Comment by xnyan a day ago

1 reply

I think there's some misunderstanding? Sometimes parsing HTML is the best way to get what you need, however there are many situations where one must use something like playwright to get the HTML in the first place (for example, the html is generated clientside by javascript). What's the better alternative?

mdaniel 12 hours ago

Yes, there is for sure some misunderstanding. Of course parsing HTML is the best way to get what you need in a thread about screen scraping using browser automation. And if the target site is the modern bloatware of <html><body><script src=/17gigabytes.js></script></body></html> then for sure one needs a browser (or equivalent) to solve that problem

What I'm saying is that doing the equivalent of

  chrome.exe --dump-html https://example.com/lol \
    | python -c "import bs4; print('reevaluate life choices that led you here')"
is just facepalm stupid.
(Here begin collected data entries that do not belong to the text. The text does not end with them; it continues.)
Predictions of a model fitted to DFT for possibly hypothetical materials (not calculations)

With ML-r²SCAN, we obtain for Ca3Al33Ni3Ru3Pb in Cm a bare plasma frequency ωpl of 2.8 eV.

ML estimates for real and hypothetical materials (not first-principles results)

| compound | symmetry | method | remark | predicted band-gap energy [eV] |
|---|---|---|---|---|
| InTiO2 | C2/m | ML-HSE | - | 0.00 |
| Ba$_3$Np$_2$O$_4$N$_3$ | C2/c, no. 15 | ML-HSE | - | 2.24 |
| AgGaGeSe4 | I-4 | ML-HSE06 with spin-orbit coupling | - | 2.11 |
| TbScAl$_2$CoPd | P-62m, no. 189 | ML-HSE | 4f levels left out | 0.00 |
Values estimated by a neural network (not calculations):

ML-r2SCAN+rVV10 predicts that a neutral Se vacancy in Sn4MgGe3Se8 [Pc, monoclinic] (Se-rich) has an E_form of 2.27 eV.

ML-HSE predicts that Ba8Sr16Te21Se3 [P1] has an ε_inf of 5.23.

Estimates from a network trained on simulations.

## Y3ScP4 in R3m
ML-r2SCAN results
G: 54 GPa

## non-crystalline Si0.44B0.26Al0.21P0.09O1.81
ML-r2SCAN with HSE06's shift results
remark: a learned potential made the glass; this method failed a lab check
predicted Tauc gap: 7.4 eV

## non-crystalline In0.42Zn0.3Si0.28O1.49
ML-r2SCAN+rVV10 results
remark: a learned potential made the glass
material density: 5.2 g cm⁻³

## monoclinic Ga4S7Zn (001) surface in C2, #5, from the bulk band edges
ML-r2SCAN+rVV10 results
IP: 6.4 eV

## hexagonal Cr2Mo2N3 in P63/mmc, #194
ML-r2SCAN results
formation energy: -0.6 eV atom⁻¹

## monoclinic ordered Rb2AlTa0.5Nb0.5O5 in Pm, #6
ML-r2SCAN results
predicted Eg: 3.5 eV

## orthorhombic potassium metaphosphate (010) surface in P212121, #19, from the bulk band edges
ML-r2SCAN results
IP: 7.6 eV

## Al(111) on Mo-ended Mo3Si(110) (A15 structure)
ML-r2SCAN+rVV10 results
remark: this method failed a lab check
ideal work of separation: 3.9 J m⁻²

## trigonal CdI6Pb2 (2-1-12) surface in P-31m, #162
ML-r2SCAN+rVV10 results
IP: 6.4 eV

## monoclinic Au3GaHg3P2S3Se6 in C2/c, #15, neutral Au vacancy, Au-rich chemical potentials
ML-r2SCAN results
defect formation enthalpy ΔHf: 1.0 eV

## VFe4Ga in C2/m, neutral V vacancy, V-rich
ML-r2SCAN results
defect formation enthalpy ΔHf: 2.1 eV

## amorphous La52Hf48 oxide
ML-r2SCAN with HSE06's shift results
remark: a learned potential made the glass; this method failed a lab check
predicted Tauc gap: 5.4 eV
ML-r2SCAN meta-GGA gives Al(SeH)Se in Pca2₁, no. 29 a total (electronic + ionic) dielectric constant of 6.52.
ML-HSE06+D3 gives AgBTe2 in I-42d a total (electronic + ionic) dielectric constant of 10.2.
ML-r2SCAN+U and HSE06 gives Ba₂CoI₃F₃ in P3m1, no. 156 a total (electronic + ionic) dielectric constant of 9.7.
ML-r2SCAN meta-GGA gives Rb₂Li₃B₅H₁₂Br₈ in Pca2₁, no. 29 a total (electronic + ionic) dielectric constant of 5.56.
ML-r2SCAN and r2SCAN+rVV10 gives BeCd₄Hg₄Te₉ in P4₂/nmc, no. 137 a total (electronic + ionic) dielectric constant of 15.5.
ML-r2SCAN meta-GGA gives Zr₂PdPtBi₂ in I-42d, no. 122 a total (electronic + ionic) dielectric constant of 24.7.
ML-HSEsol predicts that Be₃Zn₅Cd₂S₁₀ in I-42d, no. 122 has a total (electronic + ionic) dielectric constant of 8.3.
ML-r2SCAN and HSE06 gives Mg₅SrS₆ in C2/m, no. 12 a total (electronic + ionic) dielectric constant of 18.1.
ML-r2SCAN+U gives BiMnGeO₅ in Pbam, no. 55 a total (electronic + ionic) dielectric constant of 25.0.
ML-r2SCAN meta-GGA predicts that K7Ta(CrO4)6 in C2/c has a total (electronic + ionic) dielectric constant of 7.7.
ML-r2SCAN meta-GGA gives Na₂Pb₂(CO₃)₃ in Amm2, no. 38 a total (electronic + ionic) dielectric constant of 16.7.
ML-r2SCANh predicts that CaCuO(AsO4) in P422 has a total (electronic + ionic) dielectric constant of 9.1.
ML-r2SCAN meta-GGA predicts that Sr₂AlHfBO₇ in P2₁, no. 4 has a total (electronic + ionic) dielectric constant of 12.0.
ML-PBEsol+U predicts that BaYMg₂RuO₆ in Pmm2, no. 25 has a total (electronic + ionic) dielectric constant of 20.0.
ML-r2SCAN and r2SCAN+rVV10 gives CsBaPaO₄ in I4mm, no. 107 a total (electronic + ionic) dielectric constant of 17.4.
ML-r2SCAN meta-GGA gives Ba₃ZnRu₂O₉ in P-3m1, no. 164 a total (electronic + ionic) dielectric constant of 29.4.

The first step by definition has already parsed all the html (and associated resources) into a very well formed data structure and then makes available THREE selector languages (DOM, CSS, XPath) to reach into that data structure and pull out the things which interest you. BS4 and its silly python friends implement only a small fraction of those selector languages, poorly. So it's fine if a hammer is all you have, but to launch Chrome and then revert to bs4 is just "what problem are you solving here, friend?"